Fig. 2 (a) Schematic view of three MA rotational modes (see text). (b) The computed Kohn–Sham (K–S) energies as a function of the torsion angle θ for the three rotational modes and a staggered conformation (inset) with the torsion angle θ = 0°.

We have also examined the relationship between hydrogen-bonding and the octahedral tilting in o-MAPbI₃. We began by fixing the H_C–N modes at θ = 0° (hydrogen bonding maximised) and 60° (hydrogen bonding minimised) but allowing the inorganic Pb–I cage to relax. We found that the resulting structure and octahedral rotations were almost unaltered. This suggests, unsurprisingly in perovskites with tolerance factors less than 1,^22,23 that the octahedral rotations are robust.

To understand how the robust octahedral rotations (which change amplitude and pattern with temperature), can affect the hydrogen bonding, we performed a second computational experiment. Here, we computed the K–S energies as a function of the torsion angle θ for the same three rotational modes but in a hypothetical high-symmetry structure. This high-symmetry structure is characterized by no octahedral tilting, but with the MA ions in the same configuration as the orthorhombic phase [Fig. 3(a)]. When we calculated the energy of the high-symmetry structure, we relaxed only the MA units within this configuration to optimise any hydrogen-bonding in the Pb–I cage.

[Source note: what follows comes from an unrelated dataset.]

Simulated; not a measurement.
{"formula": "AuSn2Sb", "space_group": "R3m", "property": "optical response and colour of a metal", "method": {"name": "r²SCAN+rVV10", "program": "dft", "known_error": "In our tests on 21 metals, its reflectance near 633 nm missed the measured one by 4 percentage points in the median, but by 19 to 28 in copper, TiN and AuAl₂, and in an earlier test by 38 in VN."}, "notes": ["The spectrum is that of independent particles, without local fields or spin–orbit coupling. The free electrons' damping isn't calculated, but taken as 0.1 eV. The transitions between bands are smeared by 0.1 eV, and their lifetimes, which would smooth peaks and dips, are left out.", "A reflectance is a flat surface's at normal incidence, and the colour is that of its mirror reflection in daylight. They and ε are means over polarisations. The film is free-standing and has that mean ε, and the sunlight is AM1.5G. The sphere is far smaller than the wavelength, and a value for a range is a mean over photon energy.", "r²SCAN+rVV10 puts the filled d bands of Au too high, so any transitions from them begin too low, in a true metal by some tenths of an eV.", "The lowest plasmon is taken as the first energy at which ε₁ rises through zero with an ε₂ under 2, or under 5 if that zero is sharp. The strongest peak of energy loss can lie far higher. Over 8 eV ε₁ often grazes zero, so the plasmon can be many eV wide, and another zero could have counted. Its energy hasn't been tested against measurement."], "caution": "The crystal's structure or ground state is in some doubt; see the notes after the results.", "structure": {"cell": {"a": 4.169, "c": 20.653}, "sites": [["Au", "3a", 0, 0, 0], ["Sn", "3a", 0, 0, 0.4039], ["Sn", "3a", 0, 0, 0.5907], ["Sb", "3a", 0, 0, 0.8339]], "relaxed_in": "r²SCAN+rVV10", "starting_structure": "a calculated one from the Alexandria database"}, "values": {"unscreened_plasma_energy_of_free_electrons_eV": 7.16, "least_unscreened_plasma_energy_over_polarisations_eV": 6.09, "polarisation_of_plasmon_and_onset": "along c", "lowest_plasmon_eV": 12.8, "interband_onset_eV": null, "reflectance_percent": {"450 nm": 73, "550 nm": 73, "633 nm": 76, "650 nm": 76}, "permittivity_at_633_nm": {"ε1": -23, "ε2": 25}, "interband_ε2": {"0.5 eV": 77, "0.75 eV": 94, "1 eV": 57, "1.25 eV": 42, "1.5 eV": 36, "2 eV": 23, "3 eV": 11, "5 eV": 3.7}, "plasmonic_quality_−ε1/ε2_at_633_nm": 0.95, "colour_CIELAB": {"L*": 89, "a*": 2, "b*": 1, "C*": 3}, "sunlight_absorbed_by_an_opaque_piece_percent": 24, "daylight_through_a_10_nm_film_percent": 17, "width_of_hyperbolic_range_eV": 0.0, "absorption_of_a_small_sphere_in_water_um2_per_um3": {"400 to 700 nm": 9.6, "700 to 1350 nm": 2.4}, "mean_interband_ε2_from_800_to_2500_nm": 63}, "ground_state": {"method": "r²SCAN+rVV10", "program": "dft", "energy_above_hull_meV_per_atom": 99, "magnetic_order": "none"}, "notes_on_the_results": {"notes": ["The free electrons' plasma energy is 7.16 eV (6.1 across c and 8.9 along c). The plasmon is given for light polarised along c, where the crystal conducts best. With the transitions between bands, the lowest plasmon lies at 12.80 eV, where that polarisation's ε₁ rises through zero and ε₂, with the free electrons' part, is 0.71.", "Up to 8 eV, the mean ε₂ of the transitions between bands has a local peak of 110 at 0.6 eV. For light polarised along c, the ε₂ of the transitions between bands is already over 1 at 0.3 eV, the lowest energy that is looked at, so no onset is given. A clear window, in which it stays under 1 just above the plasmon, is looked for only where the plasmon lies under 5 eV.", "At 633 nm, by axis, ε is −17 + 27i across c and −37 + 20i along c. Depending on the polarisation, it reflects 71% across c and 86% along c, a contrast of 15 points.", "The absorption of a small sphere of it in water has no strong, clear peak between 0.5 and 5 eV, but rises to 114 μm² per μm³ by 5 eV. The sphere's plasmon needs ε₁ near −3.5 and a small ε₂.", "The remaining notes are on the crystal's structure and ground state.", "Another structure of this formula, one from Alexandria in space group R-3m, lies 59 meV per atom below the crystal."]}, "run_times": {"this_property": ["r²SCAN+rVV10 single point with independent-particle optics (4 atoms, 784 k-points, 62 bands, k·p interpolation between the k-points): 2.0 min on 4 vCPUs (Intel Xeon)."]}}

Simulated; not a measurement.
{"series": "Adsorption of the compounds MCl5 on Si₀.₅Ge₀.₅(100)-(2×1), with one H on each dimer atom", "what_changes": "the central atom M", "about": "These values are gathered from the members' own records, and the series may have further members that aren't given here. A pair of members is compared in the methods that have both. The methods disagree on it if two put it in opposite orders, each by more than any stated margin, and it's otherwise too close to tell if one is within that margin. Signs are counted likewise. A percentage is null where the mean size is within the margin. Agreement between methods doesn't show that they're right.", "quantities": [{"quantity": "adsorption energy, in eV", "methods_and_checks": ["Plane-wave PAW DFT, with one adsorbate in a periodic slab's cell. A learned potential proposed the poses, r²SCAN+rVV10 relaxed the best, and the other functionals took its lowest structure, which they relaxed again on metals and left as it was elsewhere, so another form may be lower in them. Each value is for the lowest structure found in which the adsorbate stays whole, counted from the clean slab and the free adsorbate, and is negative for binding. A member that reacted in every start has no such value, and is missing. Reactions weren't searched for and no barrier was calculated, so a member with no remark on a lower product may be only metastable too. Members can also differ in their cell, as each one's coverage shows, and unlike surfaces in their slab's thickness and in how fully they're ended."], "members": [{"member": "NbCl5", "note": "0.8 per nm²; Nb bonded to the surface's H at 2.01 Å; its class is unchecked against measurements", "r²SCAN+rVV10": -0.78, "rev-vdW-DF2": -0.74, "RPBE-D3": -0.74, "HSE06-D3": -1.02, "ωB97M-V": -0.86}, {"member": "MoCl5", "note": "0.8 per nm²; Mo bonded to the surface's Ge at 2.63 Å, with 1 Ge–Si bond of the slab opened; its class is unchecked against measurements", "r²SCAN+rVV10": -0.85, "rev-vdW-DF2": -0.79, "RPBE-D3": -0.76, "HSE06-D3": -1.24, "ωB97M-V": -1.21}, {"member": "TaCl5", "note": "0.8 per nm²; Ta bonded to the surface's H at 1.99 Å; its class is unchecked against measurements", "r²SCAN+rVV10": -0.81, "rev-vdW-DF2": -0.76, "RPBE-D3": -0.79, "HSE06-D3": -1.06, "ωB97M-V": -0.89}, {"member": "WCl5", "note": "0.8 per nm²; W bonded to the surface's H at 1.90 Å; its class is unchecked against measurements", "r²SCAN+rVV10": -0.88, "rev-vdW-DF2": -0.84, "RPBE-D3": -0.9, "HSE06-D3": -1.17, "ωB97M-V": -0.94}], "agreement": {"margin": 0.05, "all methods": {"on_each_member's_sign": {"agree": 4, "disagree": 0}, "on_each_pair's_order": {"agree": 1, "disagree": 1, "too_close_to_tell": 4}}, "rev-vdW-DF2 against r²SCAN+rVV10": {"on_each_member's_sign": {"agree": 4, "disagree": 0}, "on_each_pair's_order": {"agree": 2, "disagree": 0, "too_close_to_tell": 4}, "mean_difference": 0.0475, "mean_absolute_difference_as_percent_of_the_mean_size": 5.7, "mean_absolute_difference_in_changes_between_members_as_percent_of_their_mean_size": 20.6}, "RPBE-D3 against r²SCAN+rVV10": {"on_each_member's_sign": {"agree": 4, "disagree": 0}, "on_each_pair's_order": {"agree": 2, "disagree": 0, "too_close_to_tell": 4}, "mean_difference": 0.0325, "mean_absolute_difference_as_percent_of_the_mean_size": 5.1, "mean_absolute_difference_in_changes_between_members_as_percent_of_their_mean_size": 102.9}, "HSE06-D3 against r²SCAN+rVV10": {"on_each_member's_sign": {"agree": 4, "disagree": 0}, "on_each_pair's_order": {"agree": 3, "disagree": 0, "too_close_to_tell": 3}, "mean_difference": -0.292, "mean_absolute_difference_as_percent_of_the_mean_size": 35.2, "mean_absolute_difference_in_changes_between_members_as_percent_of_their_mean_size": 144.1}, "ωB97M-V against r²SCAN+rVV10": {"on_each_member's_sign": {"agree": 4, "disagree": 0}, "on_each_pair's_order": {"agree": 2, "disagree": 0, "too_close_to_tell": 4}, "mean_difference": -0.145, "mean_absolute_difference_as_percent_of_the_mean_size": 17.5, "mean_absolute_difference_in_changes_between_members_as_percent_of_their_mean_size": 264.7}}}]}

Fig. 3 (a) A high-symmetry structure characterised by the removal of octahedral tilting in o-MAPbI₃. (b) The K–S energies plotted as a function of the torsion angle θ for three rotational modes in the high-symmetry structure. Inset compares the energy barriers for the H_C–N mode in the high-symmetry structure and the ground-state structure with octahedral tilting.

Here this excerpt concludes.